I was contacted by an end user of a specific stand alone SQL Server where users could not load SSRS reports or connect to SQL server. After starting with the basics of troubleshooting I made sure the services were running, I made sure I could connect to the server via RDP then I validated that I could load SSMS from the server and also open the SSRS Report Manager page from the server. So far all tests were successful.
Now on to further troubleshooting. I attempted to connect from my workstation and was not able to connect to SQL Server or SSRS Report Manager.
Now a little further troubleshooting had me do a ping and telnet which resulted in mixed emotions.

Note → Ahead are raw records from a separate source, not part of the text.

First-principles data

formula	space group	case	theory	volume [Å³/atom]	expt.
orthorhombic Cd4 Mg1 Se4 Te1	No. 44	-	DFT-PBEsol	29	-
orthorhombic Mg3 Se1 Te3 Zn1	No. 25	-	r2SCAN+D4	30	-
tetragonal F4 Rb2 V1	No. 139	biaxially strained by +0.5% in the (001) plane	r2SCAN+D3(BJ)	17	-
orthorhombic Ba1 S2	No. 71	biaxially strained by +1.2% in the (010) plane	MACE-MPA-0+D3(BJ) (machine-learned potential)	31	unstrained Ba1 S2 (C2/c): volume = 29.04 Å³/atom (diffraction)
monoclinic La1 O4 Sr1	No. 8	biaxially strained by +1.5% in the (100) plane	DFT-PBEsol	16	-
monoclinic Au2 S1 Sn1 Te3 Zn1	No. 8	-	HISS	29	-
beta-W-type Nb3In	-	biaxially strained by -1% in the (110) plane	DFT-PBEsol	18	unstrained Nb3In (Pm-3n): volume = 18.64 Å³/atom (diffraction)
monoclinic Cu2 Ir1	No. 12	-	DFT-r2SCAN	13	-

With this result I proceeded to contact our security department and see if they had recently made any firewall changes and their response was “not to this part of the network”. With that I said can you trace my traffic to see if it is being blocked by the firewalls. So the security engineer said give me the source and destination IP and let me turn on a trace. After providing the information I tested my connection to the server and low and behold nothing is being blocked from my laptop to the ports in question. Whaaa!
Something has to be blocking my traffic. Nothing has changed with the server in years.
So let’s backtrack a second. I verified with the end user that this problem started on a Friday evening. Ahh ha I know, we did Windows patching that Friday. Maybe something did not come up in sequence during patching. Long shot, but I am grasping at straws. So I scheduled a server reboot with the end user after deciding on a good maintenance window we pulled the trigger. I was positive this would fix the issue. Voila, NOT!! Same result.
Dang I am losing it over this. Now to get a list of Windows updates applied to the server to see if something could be conflicting, nope!! I guess it is time to get the experts at Microsoft on the line to show me what I have overlooked.
Well before doing that this is a virtual machine, everything we have are virtual machines. Virtual machines have networks! Maybe this server failed over to a host that does not connect to the VLan this server is supposed to be on. So I proceed to explain my issue to the Infrastructure engineer. And as soon as I tell him the server name he responds, oh that server was just moved to the new segregated network required by the last audit results. What the heck is going on around this place! So now we have traffic blocked by firewalls, and other traffic being blocked by a VMware appliance called a VNX.
So the long and short of it, learn your environment and hopefully you can keep up with what software technologies are used and any other systems that may impact administration of your SQL servers.